The concept is that the “client” would be the data cache in the smart TV. A trigger sent over the air would prompt a targeted ad to be played from that storage and inserted into the live broadcast stream.That differs from “server-side” digital ad insertion, where a TV set’s broadband connection would actually pull an ad from a remote origin server in real time.
Both scenarios could be supported through ROUTE/DASH, although Sinclair is targeting the former because it would work even on an unconnected TV if the relevant data files were pushed over the air in advance.
Sinclair has teamed with ad-software vendor Imagine Communications to figure out how dynamic ad insertion for 3.0 can be supported by existing traffic and automation systems, particularly those based on existing SCTE specifications from the cable industry.
Imagine President Steve Reynolds says the work began with changes to the ad inventory management system to allow broadcasters like Sinclair to segment their audience geographically or demographically, much as cable operators have done for years.
That work is embodied in Imagine’s next-generation traffic platform, the XG Suite. The next step is making sure the 3.0 streams are “properly conditioned” to support targeted delivery, which means leveraging technology already used for dynamic ad insertion in cable.
The first relevant specification is SCTE 104, which comes out of the playout system and directs the placement of triggers into the video stream to mark the ad breaks.
SCTE 104 works in alignment with SCTE 224, which covers metadata for dynamic ad insertion and has been used in video-on-demand and cloud DVR applications. Other relevant specifications include SCTE 35, which is the triggering spec for compressed transport and what would actually get delivered down to the client device, and SCTE 130, a transactional system that defines DAI (dynamic ad insertion).

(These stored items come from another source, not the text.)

PdAuBi4 in P21/c / PET-OMat-S (machine-learned potential) / lowest Γ-point phonon frequency excluding acoustic modes (imaginary reported as negative): 25.59 cm⁻¹
Rb2MgClBr3 in Immm / HSE06 / length of lattice vector a: 5.038 angstrom / lattice parameter b: 5.349 angstrom / c: 17.20 angstrom / volumetric mass density: 3.369 g/cm³ / ⟨d$_{NN}$⟩: 2.864 angstrom / shortest interatomic distance d$_{min}$: 2.519 angstrom
NbSi4C5 in I-4m2, neutral C-on-Si antisite (site 2 of 2), 50-atom cell / PBEsol / average DOS within approximately ±0.4 eV of the Fermi level: 0.257 states/eV per atom
orthorhombic nickel vanadium oxide NiV$_2$O$_6$(010) in Amm2, 5.3 Å film / r2SCAN / maximum local spin moment: 1.552 μB
hexagonal intermetallic Sc$_2$Zn$_3$Al(10-10) in P6$_3$/mmc, 9.1 Å film / HSE06 / E$_{vac}$ − E$_F$: 3.5 eV
triclinic CuIn$_2$Se$_3$Cl in P1, V$_{\mathrm{In}}$[0] defect (site 2 of 2), 35-atom cell / HSE06 / theoretical HOMO-LUMO gap: 1.099 eV / net magnetic moment of the simulation cell (spin only): 1 μB / maximum local spin moment: 0.326 μB
trigonal HfSTe in P3m1, sheet, 1 layer / TM / ionization energy: 4.7 eV
monoclinic Mg$_2$Ge$_2$PSb$_3$ in C2 / PBEsol / ΔE$_f$: -0.1 eV atom⁻¹
Ga12TeSe5S4 in P2/m / MACE-MPA-0 (machine-learned potential) / K$_0$: 41 GPa
monoclinic TaMoS$_3$Se in Cm, sheet, 1 layer / r2SCAN+D3(BJ) / ΔE$_f$: -1.0 eV atom⁻¹
tetragonal intermetallic Sc$_2$Pt$_2$In in P4/mbm, In$_{\mathrm{Sc}}$[0] defect, 30-atom cell, from the pure elements / MACE-MPA-0 (machine-learned potential) / E$_f$: 1.6 eV
tetragonal intermetallic MoCu$_4$(110) in I4/mmm, 5.4 Å film / SG4 (remark: doubtful: it includes the strain energy of another functional's geometry) / surface energy per unit area: 2.3 J m-2
orthorhombic hafnium oxide HfO$_2$(100) in Pmn2$_1$, 8.5 Å film / PET-OMAD-S+D3(BJ) (machine-learned potential) / surface energy per unit area: 2.3 J m-2
tetragonal intermetallic VIr$_2$(001) in I4$_1$/amd, 5.8 Å film / LDA (remark: doubtful: it includes the strain energy of another functional's geometry) / surface energy per unit area: 3.8 J m-2
trigonal intermetallic RhCo$_2$Ag in P3m1, Zn$_{\mathrm{Co}}$ defect (next to 9 Co and 3 Rh), 1 in 18 / r2SCAN (remark: doubtful: the cells may differ in a second way, such as a distortion that only some of them made, so their differences needn't come from the stated change) / ΔE$_{sub}$: -0.2 eV
rhombohedral CdSbO$_3$ in R3, F$_{\mathrm{i}}$[0] defect, 30-atom cell / HSEsol (remark: doubtful: the moment doesn't fit the electron count, so bands are partly filled on this k-mesh) / theoretical max. energy gap near E$_F$: 0.356 eV / theoretical HOMO-LUMO gap: 0.000 eV / net magnetic moment of the simulation cell (spin only): 0.777 μB / maximum local spin moment: 0.251 μB
AlIn2Sb3 in Imm2 / PET-OMAD-S (machine-learned potential) / ΔE$_f$: 0.0 eV atom⁻¹
triclinic In$_4$Ga$_2$As$_3$Sb$_3$ in P1 / r2SCAN / length of lattice vector a: 4.365 angstrom / lattice parameter b: 8.773 angstrom / c: 9.791 angstrom
orthorhombic niobium platinum silicide NbPtSi in Pnma / HSE06 / average DOS within approximately ±0.4 eV of the Fermi level: 0.417 states/eV per atom
intermetallic BaZnAl$_3$, (100) film, about 13 Å thick, with Mg for the outermost Zn / r2SCAN / theoretical energy gap: 0.0 eV
Ta2Pt2SiGe in Pmn21 / PBEsol / average DOS within approximately ±0.4 eV of the Fermi level: 0.540 states/eV per atom / mixing enthalpy with respect to Pnma TaPtSi and Pnma TaPtGe: 1.913 meV per atom
monoclinic intermetallic CoNi$_4$(100) in C2/m, 3.5 Å film / PBEsol / surface energy per unit area: 2.7 J m-2
tetragonal ZnV$_2$O$_4$, Ni$_{\mathrm{V}}$ defect, 1 in 8 / HSE06 (remark: not the ground state) / average DOS within approximately ±0.4 eV of the Fermi level: 0.001 states/eV per atom / net magnetic moment of the simulation cell (spin only): 15 μB / maximum local spin moment: 1.732 μB
monoclinic aluminum titanium niobium oxide AlTiNbO$_6$ in Cc, Ge$_{\mathrm{Al}}$ defect, 1 in 4 / r2SCAN / theoretical max. energy gap near E$_F$: 3.366 eV / theoretical HOMO-LUMO gap: 0.146 eV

“There are ad requests, there are ad responses and there’s an interface to a thing called the POIS (placement opportunity information service), which knows where every avail is and what the decisonmaking criteria are for that avail,” Reynolds explains. “And again, those are specs that have probably been around for close to a decade and have been widely deployed by the cable and OTT industries, and now we’re bringing those things to broadcast.”
What is more complex in prepositioning content for 3.0 client-side dynamic ad insertion is that not all consumer receiver devices are going to have the same size or type of cache. In some cases, the broadband channel would then be pressed into service to deliver the targeted spot using DASH.
“You get to a scenario where the ad the client hopes to play is not available, either because it wasn’t cached, or because it wasn’t delivered in the MMT,” says Reynolds. “It’s an ad that’s going to be more efficiently delivered across broadband than it could be across the 3.0 [OTA] channel.
“That starts to get into really deep targeting scenarios, where maybe you’re selling on a demographic basis, and you’re going hyper-local into specific neighborhoods. Then you can actually use that DASH channel to go back across the broadband pipe to an origin server, and request that content using the HTTP. This is the same way that OTT video is delivered — send a request back to the network, and then pull content fragments from an origin server.”